All entries are to be retyped without alteration.

(Collected data entries)
══════════════════════════════

HSE06 gives Zn2GaAl3O8 (space group R-3m) (-1.2% biaxial strain in the (0001) plane) a calculated band-gap energy of 5.6 eV.

HSE03 gives Ca3GeO (space group Imma, orthorhombic) ((001) plane strained biaxially by +2.25%, remaining dimensions unchanged) a calculated band-gap energy of 0.5 eV. Measurements on unstrained Ca3GeO (Imma) find a band gap of 0.8 eV (powder, diffuse reflectance).

PBEsol predicts that ordered AgI0.5Cl0.5 (space group P4/mmm, tetragonal) has a calculated band-gap energy of 0.2 eV.

HSEsol predicts that CuAu-ordered Ga0.5Al0.5N has a calculated band-gap energy of 4.1 eV.

HSE06 predicts that Mn2InSn (space group P4/mmm) (remark: not the ground state) has a calculated band-gap energy of 0.0 eV.

HSE06 predicts that KRbLaSbSe4 (space group P2/m, monoclinic) has a calculated band-gap energy of 1.9 eV.

evGW0@r²SCAN gives ordered AlP0.5As0.5 (space group P2_1/m, monoclinic) a calculated band-gap energy of 1.0 eV.

HSE06 predicts that 2H-WTe2 (+1.6% axial strain along [0001] at fixed cross-section) (remark: doubtful: the k-points may have missed a band edge, or a crossing of bands) has a calculated band-gap energy of 1.4 eV. When WTe2 (1T', 6-layer polytype) is measured, the band gap is 0.06 eV (quantum spin Hall monolayer on bilayer graphene/6H-SiC, ARPES).

HSE06 gives CuInSiTe4 (space group I-4, tetragonal) a calculated band-gap energy of 1.9 eV.

HSE06 predicts that WPtCu (space group P4/nmm) (+2% biaxial strain in the (110) plane, other dimensions held) has a calculated band-gap energy of 0.0 eV.

DSH predicts that ZnSiN2 (space group R-3m, rhombohedral) has a calculated band-gap energy of 4.0 eV.

DD-r²SCANH gives CdHgZn4S2Te4 (space group C222) a calculated band-gap energy of 1.6 eV.

rVV10 gives H2InI5 (space group P1) a calculated band-gap energy of 1.8 eV.

HSE06 gives Al6Si5 (space group R-3c) (-0.8% biaxial strain in the (0001) plane) a calculated band-gap energy of 0.9 eV.

r2SCAN predicts that TiIrGe (space group P-6m2, hexagonal) (uniaxial [0001] strain of +0.75%) has a calculated band-gap energy of 0.0 eV. Experimentally, unstrained TiIrGe (Pnma) has a band gap of 0 eV (a metal, no gap).

HSE06 gives YZr4O9 (space group P1, triclinic) (at a pressure of 2.5 GPa) a calculated band-gap energy of 0.0 eV.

══════════════════════════════

| RESULT |
HSE06 gives Zn2GaAl3O8 (space group R-3m) (-1.2% biaxial strain in the (0001) plane) a calculated band-gap energy of 5.6 eV.

HSE03 gives Ca3GeO (space group Imma, orthorhombic) ((001) plane strained biaxially by +2.25%, remaining dimensions unchanged) a calculated band-gap energy of 0.5 eV. Measurements on unstrained Ca3GeO (Imma) find a band gap of 0.8 eV (powder, diffuse reflectance).

PBEsol predicts that ordered AgI0.5Cl0.5 (space group P4/mmm, tetragonal) has a calculated band-gap energy of 0.2 eV.

HSEsol predicts that CuAu-ordered Ga0.5Al0.5N has a calculated band-gap energy of 4.1 eV.

HSE06 predicts that Mn2InSn (space group P4/mmm) (remark: not the ground state) has a calculated band-gap energy of 0.0 eV.

HSE06 predicts that KRbLaSbSe4 (space group P2/m, monoclinic) has a calculated band-gap energy of 1.9 eV.

evGW0@r²SCAN gives ordered AlP0.5As0.5 (space group P2_1/m, monoclinic) a calculated band-gap energy of 1.0 eV.

HSE06 predicts that 2H-WTe2 (+1.6% axial strain along [0001] at fixed cross-section) (remark: doubtful: the k-points may have missed a band edge, or a crossing of bands) has a calculated band-gap energy of 1.4 eV. When WTe2 (1T', 6-layer polytype) is measured, the band gap is 0.06 eV (quantum spin Hall monolayer on bilayer graphene/6H-SiC, ARPES).

HSE06 gives CuInSiTe4 (space group I-4, tetragonal) a calculated band-gap energy of 1.9 eV.

HSE06 predicts that WPtCu (space group P4/nmm) (+2% biaxial strain in the (110) plane, other dimensions held) has a calculated band-gap energy of 0.0 eV.

DSH predicts that ZnSiN2 (space group R-3m, rhombohedral) has a calculated band-gap energy of 4.0 eV.

DD-r²SCANH gives CdHgZn4S2Te4 (space group C222) a calculated band-gap energy of 1.6 eV.

rVV10 gives H2InI5 (space group P1) a calculated band-gap energy of 1.8 eV.

HSE06 gives Al6Si5 (space group R-3c) (-0.8% biaxial strain in the (0001) plane) a calculated band-gap energy of 0.9 eV.

r2SCAN predicts that TiIrGe (space group P-6m2, hexagonal) (uniaxial [0001] strain of +0.75%) has a calculated band-gap energy of 0.0 eV. Experimentally, unstrained TiIrGe (Pnma) has a band gap of 0 eV (a metal, no gap).

HSE06 gives YZr4O9 (space group P1, triclinic) (at a pressure of 2.5 GPa) a calculated band-gap energy of 0.0 eV.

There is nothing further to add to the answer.